14 October 2011 in Media
MATTHEW ABRAHAM:
Jamie Briggs, Federal Liberal MP for Mayo joins us. Jamie Briggs, good morning to you.
JAMIE BRIGGS:
Good morning Matt and Dave.
ABRAHAM:
Jamie Briggs, we’ve spoken to Chris Bowen, the Immigration Minister’s office, he’s not available for interview this morning. They say there’s no intention to open new detention centres or expand existing centres. Where are the people going to go? Are they going to go to places like Inverbrackie?
BRIGGS:
Well obviously there is capacity already at Inverbrackie, I think there’s a report today that there’s 150 currently there, although that number has moved around. At one point earlier in the year it was about 300, and that’s understandable. It depends on the amount of people arriving and the processing times and how many are there. But there is an important point here which is that Chris Bowen has ruled out very clearly to the community, at the community meeting in November in Lobethal; in writing to me on two occasions that he will not expand beyond 400 in number. Now obviously we need confirmation to this position given this latest stuff-up from the Gillard Government with their border protection policies.
DAVID BEVAN:
Well you heard what people were saying to Spence Denny this morning. It seems as though there are people up around Inverbrackie who are pretty laid back about the whole thing, they don’t mind.
BRIGGS:
Well look I don’t think that frankly that’s the issue. I mean I understand there are different views in the community and listening to those vox-pops with Jim, who is very good person, I agree with nearly everything he said. The point here is that, let’s not forget the community was never told that this facility was going to go ahead. It was told after it was announced. There was no consultation. There was a series of promises about the benefits to the local economy which just have not occurred, and it is costing a fortune. $30 million already has been spent, and that is in the first six months of its operation. And people are angry about that.
BEVAN:
Well maybe that’s Tony Abbott’s fault. Maybe if Tony Abbott and the Coalition had supported the Prime Minister’s Malaysian proposal, we wouldn’t be in this situation.
BRIGGS:
This is a fascinating line that the Labor Party is trying to use. They changed the law. In September 2008, there were, the boats stopped coming. There were some, I think four people who had arrived by boat in detention in Australia at that point in time.
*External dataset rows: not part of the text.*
H8 0.00024 -0.00467 -0.00320
H9 -0.00027 -0.00001 0.00107
H10 0.01117 0.00676 0.00938
H11 0.00427 -0.00201 -0.00374
H12 -0.00576 -0.00110 -0.00304
H13 -0.00023 0.00004 0.00105
H14 -0.00011 0.00000 0.00215
H15 0.00412 0.00207 -0.00388
H16 -0.00385 0.00246 -0.00318
H17 -0.00012 0.00005 0.00064
H18 0.00551 0.00335 0.00165
H19 -0.00342 -0.00233 -0.00377
H20 0.00494 -0.00485 -0.00343
H21 -0.00008 -0.00003 0.00064
H22 -0.00017 -0.00001 0.00426
H23 -0.00349 0.00214 -0.00371
H24 0.00435 0.00251 -0.00359
N1 0.01919 0.01126 0.00611
N2 -0.00002 0.00037 -0.00008
N3 -0.00108 0.00061 0.00125
N4 0.00094 -0.00113 -0.00015
N5 0.01206 0.00280 0.00006
N6 0.00021 0.00027 -0.00014
N7 0.00035 -0.00126 0.00165
N8 -0.00003 0.00166 -0.00070
N9 0.01001 0.01261 -0.00072
N10 0.00042 -0.00056 -0.00077
N11 0.00055 -0.00030 0.00170
N12 -0.00006 -0.00029 -0.00009
Mg1 -0.00032 -0.00012 0.00388
Mg2 -0.12403 -0.06860 -0.00517
Mg3 -0.00018 0.00005 0.00567
Mg4 0.00017 -0.00027 -0.00387
Mg5 -0.00005 0.00007 0.00902
Mg6 0.02590 0.01016 -0.00330
Mg7 0.00007 0.00000 0.00693
Mg8 -0.00032 0.00012 -0.00340
Mg9 -0.00013 0.00010 0.00337
Mg10 0.02522 0.01706 -0.00232
Mg11 -0.00029 -0.00002 0.00568
Mg12 0.00055 0.00048 -0.00252
Ti1 0.01497 0.00889 -0.01371
Ti2 -0.00043 -0.00058 -0.00067
Ti3 -0.00028 -0.00037 -0.00004
Ti4 -0.00059 0.00027 -0.00101
Ti5 -0.01051 0.00795 0.00510
Ti6 -0.00098 -0.00004 -0.00086
Ti7 0.00164 0.00107 -0.00139
Ti8 -0.00124 -0.00004 -0.00111
Ti9 0.00051 -0.01527 0.00704
Ti10 0.00023 -0.00011 -0.00096
Ti11 -0.00131 0.00066 -0.00005
Ti12 0.00016 -0.00002 -0.00027

Mg2 moved by -0.01299 -0.00750 0.00000
H1 -0.00022 0.00010 0.00074
H2 -0.00938 -0.00221 0.00699
H3 0.00049 0.00415 -0.00388
H4 -0.00182 0.00334 -0.00330
H5 -0.00021 -0.00016 0.00073
H6 -0.00017 -0.00016 0.00442
H7 0.00037 -0.00431 -0.00386
H8 0.00025 -0.00467 -0.00319
H9 -0.00025 -0.00003 0.00106
H10 -0.01302 -0.00730 -0.00133
H11 0.00393 -0.00219 -0.00394
H12 -0.00192 -0.00382 -0.00333
H13 -0.00029 0.00000 0.00109
H14 -0.00011 -0.00001 0.00214
H15 0.00408 0.00213 -0.00381
H16 -0.00385 0.00246 -0.00319
H17 -0.00013 0.00008 0.00064
H18 -0.00569 -0.00312 0.00256
H19 -0.00341 -0.00199 -0.00377
H20 0.00377 -0.00015 -0.00376
H21 -0.00017 -0.00010 0.00064
H22 -0.00017 -0.00001 0.00425
H23 -0.00334 0.00218 -0.00382
H24 0.00435 0.00250 -0.00360
N1 -0.01600 -0.00941 -0.00106
N2 -0.00002 0.00038 -0.00008
N3 -0.00109 0.00062 0.00124
N4 -0.00054 0.00060 -0.00012
N5 -0.01458 -0.00386 0.00267
N6 0.00021 0.00027 -0.00013
N7 0.00036 -0.00125 0.00162
N8 0.00087 -0.00056 -0.00081
N9 -0.00931 -0.01053 0.00425
N10 0.00042 -0.00056 -0.00074
N11 0.00055 -0.00031 0.00168
N12 0.00004 -0.00045 -0.00006
Mg1 -0.00023 0.00014 0.00751
Mg2 0.12405 0.06910 -0.00399
Mg3 -0.00019 -0.00001 0.00569
Mg4 0.00017 -0.00026 -0.00386
Mg5 -0.00033 -0.00012 0.00231
Mg6 -0.02700 -0.00976 -0.00350
Mg7 0.00004 0.00004 0.00695
Mg8 -0.00032 0.00012 -0.00339
Mg9 0.00023 -0.00014 0.01051
Mg10 -0.02373 -0.01875 -0.00272
Mg11 -0.00026 -0.00001 0.00570
Mg12 0.00056 0.00048 -0.00251
Ti1 -0.01553 -0.00813 0.01401
Ti2 -0.00043 -0.00058 -0.00070
Ti3 -0.00030 -0.00037 -0.00004
Ti4 -0.00026 0.00089 -0.00036
Ti5 0.01370 -0.01017 -0.00792
Ti6 -0.00102 -0.00005 -0.00080
Ti7 0.00164 0.00107 -0.00139
Ti8 -0.00075 0.00015 -0.00054
Ti9 -0.00323 0.01391 -0.00718
Ti10 0.00022 -0.00011 -0.00099
Ti11 -0.00131 0.00067 -0.00005
Ti12 0.00029 0.00024 -0.00168

Mg2 moved by -0.00201 0.00000 0.01486
H1 -0.00020 0.00013 0.00070
H2 -0.00828 0.00407 0.01653
H3 0.00038 0.00400 -0.00935
H4 -0.00007 0.00409 -0.01041
H5 -0.00012 -0.00006 0.00080
H6 -0.00017 -0.00016 0.00419
H7 0.00034 -0.00424 -0.00401
H8 0.00024 -0.00465 -0.00340
H9 -0.00026 -0.00002 0.00084
H10 0.00482 0.00361 0.01555
H11 0.00485 -0.00202 -0.00937
H12 -0.00344 -0.00268 -0.00720
H13 -0.00026 -0.00008 0.00112
H14 -0.00011 0.00000 0.00185
H15 0.00410 0.00207 -0.00397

There are now, since that time there has been 12,000 people, after the Labor Party changed the system that worked, and frankly we were never going to support the Malaysian solution, it’s a terrible solution and I would be fascinated to see whether Kate Ellis, for instance, in the electorate of Adelaide, is happy to go and tell her electorate that she wants to send children to Malaysia.
ABRAHAM:
Jamie Briggs, Julia Gillard this morning on Melbourne radio, on ABC radio in Melbourne is saying there is one person to blame if the boats start coming, and she expects they will, and that is Tony Abbott.
BRIGGS:
Well Julia Gillard has just lost control. I mean she is quite obviously the worst Prime Minister the country has ever had. I heard...
ABRAHAM:
Well you would say that though. I mean you hardly would like to say she is the best, or even you know in the top five.
BRIGGS:
Well let’s look at the result here. I mean this is a Government who talk about the vote on this bill yesterday, Julia Gillard herself said she wanted to see all Coalition Members vote in the Parliament on this issue as recently as Monday, and yet it was the Government who refused to have a vote on this bill yesterday when they worked out they didn’t have the numbers. It is incompetence at a level we have never seen. And the consequence are that we face, the consequence are that the country faces increased pressure from more boats arriving because of this stuff up because the Labor Party changed the law in the first place.
BEVAN:
Jamie Briggs, thank you for talking to us. Liberal Member for Mayo. His seat takes in the Inverbrackie detention centre.